The source of monies awarded comes from voter-approved CA Proposition 1 Water Bond, which enacted the Water Quality, Supply, and Infrastructure Improvement Act of 2014. The funds will support projects that address aging infrastructure, flood control, depleted groundwater levels and other critical needs in communities throughout the state.
“Water is such a vital resource, that it is critical we continue to take action to ensure communities have access to clean water supplies, reliable flood protection and healthy ecosystems” said DWR Director Karla Nemeth. “These grants will support agencies and projects to continue local momentum in creating a more diverse water supply portfolio, strengthening partnerships and addressing climate change.”
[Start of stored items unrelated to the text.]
Computed values

adsorbed CHF₃ on a dried amorphous SiO₂ surface having strained, exposed Si atoms and 1.4 free OH groups per nm² (molecularly adsorbed at 0.69 per nm²) was studied in RPBE-D3//r2SCAN+rVV10 (remark: the same calculation in r2SCAN+rVV10 missed its lab check; one small patch, and a learned potential made the glass; the surface is metastable, as it has a lower form), where its adsorption energy, negative when adsorption is favourable equals -0.33 eV.
Within PBEsol ΔSCF on r2SCAN+rVV10 geometries, a surface Ru atom (bonded to H and 9 Ru, and to C of the adsorbate; level with the adsorbate-free surface's top heavy atom) beside intact adsorbed butanal on bare Ru(0001) slab (adsorbed at a surface density of 0.99 × 10¹⁴ per cm²) (remark: its lab check passed, but had no case like this) is found to have a Ru 3d5/2 core-level binding energy (CLBE, Fermi-level reference, aligned to one measured peak) of 279.79 eV and a Ru 3d5/2 chemical shift referenced to the substrate's own Ru 3d5/2 line of -0.20 eV.
Within LAK on r2SCAN geometries, an O atom (bonded to 2 In and 2 Zn at 1.95 to 2.50 Å) in a-InGaZnO₄ (cooling rate 270 K/ps) (quenched sample no. 8, free of defects) (remark: such values missed their lab check; a learned potential made the glass) is found to have a ¹⁷O C_Q of 2.02 MHz.
Within HSE06 ΔSCF on r2SCAN+rVV10 geometries, a surface O atom (bonded to O and 3 Hf; 2.2 Å below the adsorbate-free surface's top heavy atom; one of 2 alike) beside reacted ClF3 (split into ClF2 (on Hf) and F (on Hf)) on surface-hydroxylated m-HfO₂(1̄11) (2.3 OH_t and 2.3 OH_br per nm²) (adsorbed at a surface density of 0.76 × 10¹⁴ per cm²) (remark: its lab check passed, but had no case like this; other products may be lower; less sure, as electrons probably drifted into a level that the hole pulls down) is found to have an O 1s binding energy (referenced to the vacuum level of the adsorbate-free surface, calibrated to one measured line) of 537.73 eV and an O 1s chemical shift referenced to the substrate's own O 1s line of 2.53 eV.
SiMe2Cl2 adsorbed on Si(100)-(2×1), with one OH and one H on each dimer, and every OH on the same side of the row (molecularly adsorbed at 0.85 per nm²) was studied in r2SCAN+rVV10, where its net Bader charge of the adsorbate equals 0.02 e and its E_vac(after adsorption) − E_vac(before adsorption) equals 0.21 eV.
The reaction Ru(EtCp)(NC4H4) → C11H12NRu* + H* (by C-H scission; Ru(EtCp)(NC4H4) = (ethylcyclopentadienyl)(pyrrolyl)ruthenium) on Mo(110) (clean surface) (1.12 nm² surface unit cell) was studied in RPBE//r2SCAN+rVV10 (remark: not checked against measurements), where its ΔE, separated reactants → adsorbed products, annealed surface equals -2.21 eV.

In San Diego County, $3.7 million was awarded to National City to support a multi-benefit community enhancement project that will reduce flood hazards to homes located along the Paradise Valley Creek. The project will divert stormwater runoff to a biofiltration basin where pollutants will be removed and will also replace old concrete lining in the creek with more fish-friendly natural streambank reinforcement.
Other key projects and their grant amounts include:
- Sewage Commission-Oroville Region – $3.8 million to replace and improve infrastructure for collecting, treating and reusing wastewater.
- Merced Irrigation District – $1.32 million to reduce flood risk and provide more reliable drinking water supplies for the disadvantaged communities of Le Grand and other surrounding areas.
- Central Coast Wetlands Group and City of Salinas – $1 million to make critical improvements to existing stormwater and wastewater infrastructure, enhancing the ability of these systems to capture, store and convey water for various beneficial uses and reduce downstream flooding.
- Lower Cosumnes River – $1 million to divert water from a nearby water supply canal during heavy storm periods and spread on 129 acres of agricultural land, allowing recharge of the groundwater basin for later use during dry periods.
- Mariposa County Resource Conservation District – $700,000 for the Bootjack Fire Station Water Storage Project, which will increase the amount of water locally available to fight the increasing number of wildfires in the watershed.
The Integrated Regional Water Management (IRWM) program is a collaborative effort to manage all aspects of water resources in a region. IRWM crosses jurisdictional, watershed, and political boundaries; involves multiple agencies, stakeholders, individuals, and groups; and attempts to address the issues and differing perspectives of all the entities involved through mutually beneficial solutions.
This is the third set of funding awards that have been released under this program since April 2020. An upcoming award of about $37 million for the Los Angeles/Ventura funding area is expected to be announced in the near future. To date, nearly $175.1 million has been awarded through this program.